He examines the political implications to Scotland of the marriage of Mary to the Dauphin, and that the ceding of the Crown Matrimonial to François meant that Mary’s natural heir, the Duke of Chatelherault and his son the Earl of Arran, were given a reason to join the Lords of the Congregation in their opposition to the regency of Mary’s mother. As Mary grew to adulthood in France, Scotland’s elite, with the exception of her mother, the Queen-Regent, were turning away from the Auld Alliance with Catholic France, and seeking to join in common cause with Protestant England.
Stedwall gives an excellent summary of the position in Scotland and the alignment of the various factions on Mary’s return from France as a widow. He makes it clear that combination in factions was not just a religious matter. The Catholic Huntly and the Protestant Bothwell were both opposed to the Protestant Moray, who was pro an alliance with England. Stedall, unlike many other writers, believes that Moray always entertained ambitions to snatch his half-sister’s throne, but was willing to content himself with being her chief advisor, until the advent of her second husband, Lord Darnley.
In describing her reign, Stedall concludes that Mary, whilst clever and astute in many ways, and adept at gathering personal support ‘showed political naivety and a misjudgement of people’. He also convincingly demonstrates that her marriage to Darnley was a headstrong act, undertaken almost entirely without support from any of her nobles and saddled her with a fatal liability.

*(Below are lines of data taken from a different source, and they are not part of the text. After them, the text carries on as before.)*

CaScAu2 (P4/mmm, tetragonal)
functional: DFT (r2SCAN)
reflectivity (450 nm): 37 %
reflectivity (550 nm): 32 %
reflectivity (633 nm): 46 %
reflectivity (650 nm): 53 %

CaZrSb (I4/mmm, tetragonal)
functional: r2SCAN+rVV10
reflectivity (450 nm): 35 %
reflectivity (550 nm): 35 %
reflectivity (633 nm): 36 %
reflectivity (650 nm): 36 %

ZrRhIrPt (Pmmm)
functional: DFT (r2SCAN)
reflectivity (450 nm): 59 %
reflectivity (550 nm): 49 %
reflectivity (633 nm): 49 %
reflectivity (650 nm): 50 %

Mg4In5Sn2 (P2/m)
functional: DFT (r2SCAN)
reflectivity (450 nm): 76 %
reflectivity (550 nm): 83 %
reflectivity (633 nm): 86 %
reflectivity (650 nm): 86 %

LaCu6Ge2 (P4/mmm, tetragonal)
functional: DFT (r2SCAN)
reflectivity (450 nm): 51 %
reflectivity (550 nm): 59 %
reflectivity (633 nm): 61 %
reflectivity (650 nm): 62 %

BaAgIn2Sn (I4mm)
functional: DFT (r2SCAN)
reflectivity (450 nm): 63 %
reflectivity (550 nm): 56 %
reflectivity (633 nm): 62 %
reflectivity (650 nm): 62 %

YPdGa2Al (I-4m2, tetragonal)
functional: DFT (r2SCAN)
reflectivity (450 nm): 45 %
reflectivity (550 nm): 46 %
reflectivity (633 nm): 50 %
reflectivity (650 nm): 51 %

RhTa3S6 (P6_322, hexagonal)
functional: DFT (r2SCAN)
reflectivity (450 nm): 34 %
reflectivity (550 nm): 30 %
reflectivity (633 nm): 30 %
reflectivity (650 nm): 32 %

RuIrZnSn (F-43m)
functional: DFT (r2SCAN)
reflectivity (450 nm): 42 %
reflectivity (550 nm): 48 %
reflectivity (633 nm): 44 %
reflectivity (650 nm): 43 %

ScZrIr (Pnma, orthorhombic)
functional: DFT (r2SCAN)
reflectivity (450 nm): 45 %
reflectivity (550 nm): 44 %
reflectivity (633 nm): 48 %
reflectivity (650 nm): 47 %

Zn4In (Cmcm, orthorhombic)
functional: DFT (r2SCAN)
reflectivity (450 nm): 88 %
reflectivity (550 nm): 87 %
reflectivity (633 nm): 85 %
reflectivity (650 nm): 85 %

Y6InSe3S2 (C2/m, monoclinic)
functional: DFT (r2SCAN)
reflectivity (450 nm): 31 %
reflectivity (550 nm): 38 %
reflectivity (633 nm): 45 %
reflectivity (650 nm): 47 %

ScZr (Cmcm, orthorhombic)
functional: DFT (r2SCAN)
reflectivity (450 nm): 58 %
reflectivity (550 nm): 61 %
reflectivity (633 nm): 57 %
reflectivity (650 nm): 57 %

YZrNi4 (F-43m, cubic)
functional: DFT (r2SCAN)
reflectivity (450 nm): 54 %
reflectivity (550 nm): 65 %
reflectivity (633 nm): 70 %
reflectivity (650 nm): 70 %

Zn5Ga2Al (Pbam, orthorhombic)
functional: DFT (r2SCAN)
reflectivity (450 nm): 87 %
reflectivity (550 nm): 83 %
reflectivity (633 nm): 79 %
reflectivity (650 nm): 79 %

Y6RhGa2 (P-62m, hexagonal)
functional: DFT (r2SCAN)
reflectivity (450 nm): 42 %
reflectivity (550 nm): 43 %
reflectivity (633 nm): 48 %
reflectivity (650 nm): 48 %

Hf3GeB (Cmcm, orthorhombic)
functional: DFT (r2SCAN)
reflectivity (450 nm): 39 %
reflectivity (550 nm): 49 %
reflectivity (633 nm): 50 %
reflectivity (650 nm): 49 %

Nb2MnRu (P4/mmm, tetragonal)
functional: DFT (r2SCAN)
reflectivity (450 nm): 59 %
reflectivity (550 nm): 61 %
reflectivity (633 nm): 56 %
reflectivity (650 nm): 56 %

Sc3Cu6Ga5 (Immm, orthorhombic)
functional: DFT (r2SCAN)
reflectivity (450 nm): 46 %
reflectivity (550 nm): 52 %
reflectivity (633 nm): 60 %
reflectivity (650 nm): 61 %

Y2Ni2Zn (Immm, orthorhombic)
functional: DFT (r2SCAN)
reflectivity (450 nm): 56 %
reflectivity (550 nm): 55 %
reflectivity (633 nm): 54 %
reflectivity (650 nm): 55 %

Zn4Ga3Al (C2/m, monoclinic)
functional: DFT (r2SCAN)
reflectivity (450 nm): 82 %
reflectivity (550 nm): 81 %
reflectivity (633 nm): 81 %
reflectivity (650 nm): 81 %

Sr2Au2Sb (Immm)
functional: r2SCAN+rVV10
reflectivity (450 nm): 52 %
reflectivity (550 nm): 51 %
reflectivity (633 nm): 46 %
reflectivity (650 nm): 46 %

Cu4AlSi (Cmcm, orthorhombic)
functional: DFT (r2SCAN)
reflectivity (450 nm): 56 %
reflectivity (550 nm): 63 %
reflectivity (633 nm): 61 %
reflectivity (650 nm): 62 %

La4Ni3Pd (Pmm2, orthorhombic)
functional: DFT (r2SCAN)
reflectivity (450 nm): 52 %
reflectivity (550 nm): 55 %
reflectivity (633 nm): 57 %
reflectivity (650 nm): 57 %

Stedall takes a different approach to the murder of Rizzio, from that espoused by John Guy in ‘My Heart is My Own’. It is Stedall’s contention that Darnley intended Mary and their unborn child to die after the shock of witnessing the murder, with the goal of claiming the crown himself, through his own Stewart blood (although the Duke of Chatelherault was widely accepted as the next heir).
The narrative of Darnley’s death is complex, as the subject itself is complex. Stedall’s view is that Mary was innocent of the murder, and the whole plot was masterminded by Moray from start to finish, with Bothwell being manipulated into thinking it his own idea, and actually arranging it. Mary is shown as walking into the trap of appearing to be complicit in the murder of Darnley and her apparent abduction, by being too shamed by having slept with Bothwell (whether willingly or not) to refuse to marry him. Stedall concludes, however, that Mary’s own failure to listen to sensible advice, and her stupidity in marrying Bothwell, despite it being evident that he had been involved in Darnley’s murder, were the ultimate causes of her downfall.
This first volume in a two-volume work ends with Mary’s deposition and Moray’s acceptance as Regent.
Stendall’s style is readable, and I received the impression that he knew the details of his subject well. Where the writer’s inexperience perhaps shows is in a few places where the narrative becomes confused. Occasionally, lots of pronouns rather than names mean it is unclear exactly who was doing what to whom – the tendency of all the participants in the politics of the 1550s and 156os to change sides and betray each other making it difficult to infer the idenities from the context.
Annoyingly, the kindle version of the book has jumbled footnotes that merge into the text.